$ax \equiv b \mod N$
$1239x \equiv 5 \mod 154$
$7x \equiv 5 \mod 154$
$315x \equiv 5 \mod 154$
$x \equiv \frac{1}{63} \mod 154$
$63x + 154y = 1$
$\gcd(63,154) = 7 \neq1$ So there's not an inverse.
Is this the right method to, eventually, find the inverse when $b\neq1$?
On
$$1239x \equiv 5 \pmod {154}\tag{1}$$ $$(154\cdot8+7)x\equiv 5 \pmod {154}$$ $$7x\equiv 5 \pmod {154} \tag{2}$$ The meaning of the last congruence is
$$157\mid 7x-5$$ or $$\exists k \in \mathbb{Z}:\; 7x-5=154k$$
From this we get $$7x-7\cdot 22\cdot k=5$$ and further $$7\mid5$$ which is a contradiction.

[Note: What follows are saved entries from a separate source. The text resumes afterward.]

Relaxed crystal structures

AuCrSe4 (P2/m), relaxed in r2SCAN:
{"group": "P2/m", "cell": {"a": 5.083, "b": 3.716, "c": 7.214, "beta": 91.78}, "sites": [["Au", "1a", 0, 0, 0], ["Cr", "1f", 0, 0.5, 0.5], ["Se", "2m", 0.3094, 0, 0.3955], ["Se", "2n", 0.2089, 0.5, 0.8253]]}

CrFeP4 (P2/m), relaxed in r2SCAN:
{"group": "P2/m", "cell": {"a": 5.025, "b": 2.801, "c": 5.845, "beta": 90.25}, "sites": [["Fe", "1a", 0, 0, 0], ["Cr", "1h", 0.5, 0.5, 0.5], ["P", "2m", 0.1587, 0, 0.3684], ["P", "2n", 0.3234, 0.5, 0.8826]]}

CrFeAs4 (P2/m), relaxed in r2SCAN:
{"group": "P2/m", "cell": {"a": 5.362, "b": 2.978, "c": 6.18, "beta": 90.11}, "sites": [["Fe", "1a", 0, 0, 0], ["Cr", "1h", 0.5, 0.5, 0.5], ["As", "2m", 0.1644, 0, 0.3604], ["As", "2n", 0.3179, 0.5, 0.8759]]}

CrOsAs4 (P2/m), relaxed in r2SCAN:
{"group": "P2/m", "cell": {"a": 5.413, "b": 3.056, "c": 6.292, "beta": 90.34}, "sites": [["Os", "1a", 0, 0, 0], ["Cr", "1h", 0.5, 0.5, 0.5], ["As", "2m", 0.1698, 0, 0.3689], ["As", "2n", 0.327, 0.5, 0.8715]]}

AuCrS4 (P2/m), relaxed in r2SCAN:
{"group": "P2/m", "cell": {"a": 4.763, "b": 3.518, "c": 6.984, "beta": 91.78}, "sites": [["Au", "1a", 0, 0, 0], ["Cr", "1f", 0, 0.5, 0.5], ["S", "2m", 0.3224, 0, 0.4082], ["S", "2n", 0.1965, 0.5, 0.8205]]}

AuCrS4 (P2/m), relaxed in HSE06:
{"group": "P2/m", "cell": {"a": 4.767, "b": 3.513, "c": 7.011, "beta": 91.23}, "sites": [["Au", "1a", 0, 0, 0], ["Cr", "1f", 0, 0.5, 0.5], ["S", "2m", 0.3246, 0, 0.4095], ["S", "2n", 0.1914, 0.5, 0.8208]]}

CrIrSe4 (P2/m), relaxed in r2SCAN:
{"group": "P2/m", "cell": {"a": 5.133, "b": 3.75, "c": 6.066, "beta": 89.65}, "sites": [["Ir", "1a", 0, 0, 0], ["Cr", "1h", 0.5, 0.5, 0.5], ["Se", "2m", 0.2265, 0, 0.363], ["Se", "2n", 0.2747, 0.5, 0.8645]]}

RbCrF4 (P4/mmm), relaxed in r2SCAN:
{"group": "P4/mmm", "cell": {"a": 3.818, "c": 6.411}, "sites": [["Rb", "1d", 0.5, 0.5, 0.5], ["Cr", "1a", 0, 0, 0], ["F", "2f", 0, 0.5, 0], ["F", "2g", 0, 0, 0.293]]}

TlCrF4 (P4/mmm), relaxed in r2SCAN:
{"group": "P4/mmm", "cell": {"a": 3.806, "c": 6.415}, "sites": [["Tl", "1d", 0.5, 0.5, 0.5], ["Cr", "1a", 0, 0, 0], ["F", "2f", 0, 0.5, 0], ["F", "2g", 0, 0, 0.2935]]}

InCrF4 (P4/mmm), relaxed in r2SCAN:
{"group": "P4/mmm", "cell": {"a": 3.801, "c": 6.423}, "sites": [["In", "1d", 0.5, 0.5, 0.5], ["Cr", "1a", 0, 0, 0], ["F", "2f", 0, 0.5, 0], ["F", "2g", 0, 0, 0.2936]]}

BaCrH4 (P4/mmm), relaxed in r2SCAN:
{"group": "P4/mmm", "cell": {"a": 3.699, "c": 5.311}, "sites": [["Ba", "1d", 0.5, 0.5, 0.5], ["Cr", "1a", 0, 0, 0], ["H", "2f", 0, 0.5, 0], ["H", "2g", 0, 0, 0.323]]}

CrRuP4 (P2/m), relaxed in r2SCAN:
{"group": "P2/m", "cell": {"a": 5.106, "b": 2.904, "c": 5.977, "beta": 90.51}, "sites": [["Ru", "1a", 0, 0, 0], ["Cr", "1h", 0.5, 0.5, 0.5], ["P", "2m", 0.1621, 0, 0.3772], ["P", "2n", 0.3352, 0.5, 0.8786]]}

CrNbO4 (Cmmm), relaxed in r2SCAN:
{"group": "Cmmm", "cell": {"a": 6.463, "b": 6.571, "c": 3.057}, "sites": [["Cr", "2a", 0, 0, 0], ["Nb", "2c", 0.5, 0, 0.5], ["O", "4i", 0, 0.3042, 0], ["O", "4h", 0.1961, 0, 0.5]]}

CrAsO4 (Cmmm), relaxed in r2SCAN:
{"group": "Cmmm", "cell": {"a": 6.169, "b": 6.403, "c": 2.884}, "sites": [["Cr", "2a", 0, 0, 0], ["As", "2c", 0.5, 0, 0.5], ["O", "4i", 0, 0.3131, 0], ["O", "4h", 0.2095, 0, 0.5]]}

So the equations $(2)$ and $(1)$ do not have a solution.
Similar reasoning shows that $$ax\equiv b \pmod c \tag{3}$$ has a solution if
$$ ax-ck=b\tag{4}$$ has a solution $(x,k) \in \mathbb{Z^2}$.

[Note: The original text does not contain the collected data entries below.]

Relaxed structures: KCd4P3

The amount of Ag in strained KCd4P3 was varied, by putting it in place of one Cd atom (3-fold site) in cells of 32 and 8 atoms. In each cell the atoms and the lattice normal to the strained plane relaxed.

KCd4P3 (R-3m), under -3% of biaxial strain in the (0001) plane, relaxed in PBEsol:
{"group": "R-3m", "cell": {"a": 4.199, "c": 35.921}, "sites": [["Cd", "6c", 0, 0, 0.0893], ["Cd", "6c", 0, 0, 0.3007], ["K", "3b", 0, 0, 0.5], ["P", "3a", 0, 0, 0], ["P", "6c", 0, 0, 0.2286]]}

Ag substituting for Cd (3-fold site) in KCd4P3 (R-3m), under -3% of biaxial strain in the (0001) plane, 6.25% Ag, spin-polarized, relaxed in PBEsol:
{"group": "R3m", "cell": {"a": 8.397, "c": 35.958}, "sites": [["Ag", "3a", 0, 0, 0.4067], ["Cd", "3a", 0, 0, 0.197], ["Cd", "3a", 0, 0, 0.5858], ["Cd", "3a", 0, 0, 0.7996], ["Cd", "9b", 0.002, 0.501, 0.59], ["Cd", "9b", 0.1681, 0.3362, 0.7444], ["Cd", "9b", 0.1741, 0.3483, 0.5332], ["Cd", "9b", 0.1774, 0.3548, 0.134], ["K", "3a", 0, 0, 0.0012], ["K", "9b", 0.0018, 0.5009, 0.0002], ["P", "3a", 0, 0, 0.2691], ["P", "3a", 0, 0, 0.5056], ["P", "3a", 0, 0, 0.728], ["P", "9b", 0.0002, 0.5001, 0.4987], ["P", "9b", 0.0019, 0.5009, 0.2722], ["P", "9b", 0.1695, 0.3391, 0.0629]]}

Ag substituting for Cd (3-fold site) in KCd4P3 (R-3m), under -3% of biaxial strain in the (0001) plane, 25% Ag, spin-polarized, relaxed in PBEsol:
8
Lattice="2.0993 -3.636 0 2.0993 3.636 0 -2.0993 1.212 12.046" pbc="T T T"
P 0 0 0.086
Cd 2.099 1.212 1.2
Cd 0 0 3.148
P 2.099 1.212 3.818
K 0 2.424 6.039
P 0 0 8.352
Ag 2.099 1.212 8.645
Cd 0 0 10.874
Relaxed crystal structures

Al7C3N3 (P63mc), relaxed in PBEsol:
{"group": "P6_3mc", "cell": {"a": 3.235, "c": 31.885}, "sites": [["Al", "2a", 0, 0, 0], ["Al", "2a", 0, 0, 0.1305], ["Al", "2a", 0, 0, 0.2811], ["Al", "2b", "1/3", "2/3", 0.0728], ["Al", "2b", "1/3", "2/3", 0.2024], ["Al", "2b", "1/3", "2/3", 0.3591], ["Al", "2b", "1/3", "2/3", 0.9207], ["C", "2a", 0, 0, 0.0603], ["C", "2a", 0, 0, 0.389], ["C", "2b", "1/3", "2/3", 0.1411], ["N", "2a", 0, 0, 0.2232], ["N", "2b", "1/3", "2/3", 0.3012], ["N", "2b", "1/3", "2/3", 0.9778]]}

Cs2ZnOs(CN)6 (Fm-3m), relaxed in r2SCAN:
{"group": "Fm-3m", "cell": {"a": 10.614}, "sites": [["Cs", "8c", 0.25, 0.25, 0.25], ["Zn", "4a", 0, 0, 0], ["Os", "4b", 0.5, 0.5, 0.5], ["C", "24e", 0.31, 0, 0], ["N", "24e", 0.2, 0, 0]]}
Relaxed crystal structures

Ni3PdSe2 (Pmma), relaxed in r2SCAN:
{"group": "Pmma", "cell": {"a": 5.005, "b": 5.821, "c": 5.852}, "sites": [["Ni", "4g", 0, 0.2722, 0], ["Ni", "2f", 0.25, 0.5, 0.6966], ["Pd", "2e", 0.25, 0, 0.3606], ["Se", "2f", 0.25, 0.5, 0.2854], ["Se", "2e", 0.25, 0, 0.7835]]}

Ni3PdAu2 (C2/m), relaxed in r2SCAN:
{"group": "C2/m", "cell": {"a": 4.688, "b": 8.13, "c": 8.85, "beta": 99.36}, "sites": [["Pd", "4i", 0.8447, 0, 0.1148], ["Ni", "8j", 0.8803, 0.329, 0.1127], ["Ni", "4i", 0.6203, 0, 0.3698], ["Au", "8j", 0.6335, 0.3338, 0.3632]]}

Ni11Pd6Au4 (C2/m), relaxed in r2SCAN:
{"group": "C2/m", "cell": {"a": 4.626, "b": 8.048, "c": 15.213, "beta": 97.05}, "sites": [["Ni", "2a", 0, 0, 0], ["Ni", "4g", 0, 0.3328, 0], ["Ni", "4i", 0.7183, 0, 0.1245], ["Ni", "8j", 0.7154, 0.3332, 0.1247], ["Pd", "4i", 0.4373, 0, 0.2632], ["Pd", "8j", 0.4402, 0.3346, 0.2642], ["Ni", "4i", 0.1565, 0, 0.4182], ["Au", "8j", 0.1606, 0.3353, 0.4211]]}

Ni7Pd3Au2 (P-1), relaxed in r2SCAN:
{"group": "P-1", "cell": {"a": 4.853, "b": 4.86, "c": 15.556, "alpha": 81.21, "beta": 98.55, "gamma": 119.9}, "sites": [["Ni", "1a", 0, 0, 0], ["Ni", "1d", 0.5, 0, 0], ["Ni", "1c", 0, 0.5, 0], ["Ni", "1e", 0.5, 0.5, 0], ["Ni", "2i", 0.3757, 0.6222, 0.1339], ["Ni", "2i", 0.8761, 0.622, 0.1339], ["Ni", "2i", 0.3707, 0.1249, 0.1258], ["Ni", "2i", 0.8741, 0.1231, 0.133], ["Pd", "2i", 0.4259, 0.0737, 0.2822], ["Pd", "2i", 0.0965, 0.4047, 0.2771], ["Pd", "2i", 0.7671, 0.7459, 0.277], ["Ni", "2i", 0.1358, 0.0248, 0.4263], ["Au", "2i", 0.4881, 0.6966, 0.4264], ["Au", "2i", 0.8164, 0.3531, 0.4264]]}

Ni3Pd2Ag (P-1), relaxed in r2SCAN:
{"group": "P-1", "cell": {"a": 4.876, "b": 4.876, "c": 15.755, "alpha": 80.83, "beta": 99.31, "gamma": 120.03}, "sites": [["Ni", "1a", 0, 0, 0], ["Ni", "1d", 0.5, 0, 0], ["Ni", "1c", 0, 0.5, 0], ["Ni", "1e", 0.5, 0.5, 0], ["Ni", "2i", 0.3808, 0.6223, 0.1314], ["Ni", "2i", 0.8785, 0.6243, 0.1311], ["Ni", "2i", 0.3781, 0.1245, 0.125], ["Ni", "2i", 0.8781, 0.1198, 0.1315], ["Pd", "2i", 0.4255, 0.0725, 0.2797], ["Ag", "2i", 0.0902, 0.4077, 0.2782], ["Pd", "2i", 0.7535, 0.7381, 0.2742], ["Ag", "2i", 0.1405, 0.0222, 0.4263], ["Pd", "2i", 0.4748, 0.6904, 0.4259], ["Pd", "2i", 0.806, 0.3625, 0.4258]]}

Ni3Pd2Au (P-1), relaxed in r2SCAN:
{"group": "P-1", "cell": {"a": 4.875, "b": 4.871, "c": 16.539, "alpha": 73, "beta": 107.05, "gamma": 119.98}, "sites": [["Ni", "1a", 0, 0, 0], ["Ni", "1d", 0.5, 0, 0], ["Ni", "1c", 0, 0.5, 0], ["Ni", "1e", 0.5, 0.5, 0], ["Ni", "2i", 0.4201, 0.5806, 0.1311], ["Ni", "2i", 0.9151, 0.5845, 0.1238], ["Ni", "2i", 0.4211, 0.0802, 0.1313], ["Ni", "2i", 0.9201, 0.0793, 0.1311], ["Pd", "2i", 0.3518, 0.1549, 0.2731], ["Au", "2i", 0.0229, 0.486, 0.2808], ["Pd", "2i", 0.683, 0.8197, 0.2736], ["Au", "2i", 0.1206, 0.0444, 0.4258], ["Pd", "2i", 0.4548, 0.7175, 0.4259], ["Pd", "2i", 0.782, 0.3831, 0.4257]]}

$(4)$ cannot have a solution if $\gcd(a,c) \not\mid b$, because this contradicts $(4)$.
If $\gcd(a,c) \mid b$ then $$\gcd\left(\frac a {\gcd(a,c)}, \frac c {\gcd(a,c)}\right) \not\mid \frac b {\gcd(a,c)} \tag{5}$$ and then we have a solution for
$$\frac a {\gcd(a,c)}x- \frac c {\gcd(a,c)}k= \frac b {\gcd(a,c)} \tag{6} $$ and therefore for $(4)$ and $(3)$.
The reason that $(6)$ has a solution if $(5)$ holds follows from the following theorem.
Theorem: If $a,b,c\in \mathbb{Z^+}$ and $\gcd(a,b)=1$ then $$ax\equiv b \pmod c \tag 7$$ has an integer solution $x$.
Proof: Because $\gcd(a,c)=1$ we can construct integers $u,v$ such that $$au+cv=1$$ by using the Extended Euclidean Algorithm. Therefore wwe have $$au \equiv 1 \pmod c \tag 8$$ Multiplying modular equation $(8)$ by $b$ gives $$a(ub) \equiv b \pmod c \tag 9$$ so $x=ub$ is a solution of $(7)$
$$7x\equiv 5\mod{154}$$ has no solutions as you have correctly deduced. In general when we have that $$ax\equiv b\mod{ac},\qquad a\ne1$$ and $\gcd{(a,b)}=1$ then the equation has no solutions. This follows from the fact that we would have for any solution $x$ $$ax=b+kac$$ $$\implies b\equiv0\mod{a}$$ But if $\gcd{(a,b)}=1$ then $b\not\equiv0\text{ mod }a$ - a contradiction.